This combined image shows Pa 30, a unique stellar remnant in the constellation Cassiopeia.
Credit: NASA/CXC
It’s never too late to solve a cold case. A new paper from Syracuse University researchers proposes an explanation for both a mysterious stellar object discovered in the year 2013 and an astronomical observation first made all the way back in the year 1181.
Yes, people were keeping track of major astronomical events in the 12th century, with one in particular recorded by multiple Japanese and Chinese star-gazers in early August 1181. It was apparently visible to the naked eye and remained a “guest star” against the backdrop of stars for a full 185 days. Given its brightness, its lifetime, and the fact that it did not roam through the sky, this can only have been a supernova that occurred within the Milky Way galaxy.
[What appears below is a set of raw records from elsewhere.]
Simulation summary

Q: What does r2SCAN ΔSCF on r2SCAN+rVV10 geometries give for a surface Ir atom (bonded to 9 Ir, and to O of the adsorbate; 1.2 Å below the adsorbate-free surface's top heavy atom; one of 2 alike) beside reacted Si(OEt)4 (split into C6H15O3Si (on Ir and O) and C2H5O (on Ir)) on Ir(111)-(2×2) with 0.25 ML of O in fcc sites (surface coverage 0.98 nm⁻²) (remark: its lab check passed, but had no case like this; other products may be lower)?
A: The Ir 4f7/2 binding energy (referenced to the Fermi level, calibrated to one measured line) is 60.69 eV, the iridium 4f7/2 core-electron binding energy shift (ΔCEBE) from the same level in the substrate is -0.11 eV, the Ir 4f7/2 XPS shift due to initial-state effects, measured from the substrate's own peak is -0.14 eV and the final-state relaxation term in BE(Ir 4f7/2) − BE(substrate Ir 4f7/2) is 0.03 eV.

Computed values

Formula	Symmetry	Method	Density [g/cm³]	Energy above competing phases [meV/atom]	Cohesive energy [eV/atom]
K3Mg3Mn2Zn7P9	Cm, No. 8	r²SCAN	3.46	4	2.86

Calculated properties

## Pd(100) exposed to Au at a flux of 0.2 ML/s at 350 K
PBE barriers and bonds in kinetic Monte Carlo results
log₁₀ of the island number density in cm⁻²: 12.59
bare area fraction of the seed at θ = 1 ML: 3.59 %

In 2013, astronomers independently discovered an object they called PA 30, which had an unusual “koosh-ball” structure, with filaments extending in all directions. The researchers call this “firework morphology.” It immediately resembled an explosion frozen in time, but it was unclear how a stellar explosion could produce that particular shape.
In 2021, scientists identified PA 30 as the remnant of the 1181 supernova, called SN 1181.
SN 1181 gave rise to this unique structure, called PA 30.
Credit: Walter Scott Houston
For several years now, astronomers have believed that PA 30 is the remnant of a Type Iax supernova, the rare ‘x’ variant of the much more common Type Ia supernova. These have the unique property of not completely destroying the exploding star, leaving a so-called ‘zombie star’ behind. PA 30 has been shown to have a central zombie star as expected.
However, Type Iax supernovae are not associated with the filament structures in PA 30. What this paper proposes is that the filaments can be explained as the result of a partial supernova, one that only went through some of the steps of a full stellar explosion.
By way of an explanation, the researchers present freeze-frames of the Kingfish nuclear test detonation. They show that the nuclear detonation first looks much like PA 30, with its firework morphology—but that, just 200 milliseconds later, that structure muddied up into a chaotic cloud with no discernible structure at all.
The Kingfish explosion. Left, after 40ms. Right, after 256ms.
Credit: Syracuse University, Coughlin et al.
The new paper argues that, in SN 1181, the first phase of the supernova fizzled out and left behind an unusually active zombie star at the center. This star created abnormally strong winds of abnormally heavy elements, heavy enough to easily push around the gases expelled in the first portion of the stellar explosion.
This wind could have maintained the outward velocity and coherence of the filaments formed immediately after the explosion, prolonging the firework morphology observed in the Kingfish explosion for the better part of a millennium.
This has the intriguing implication that all supernovae might undergo a fireworks phase, but that it’s simply too short-lived to be observed.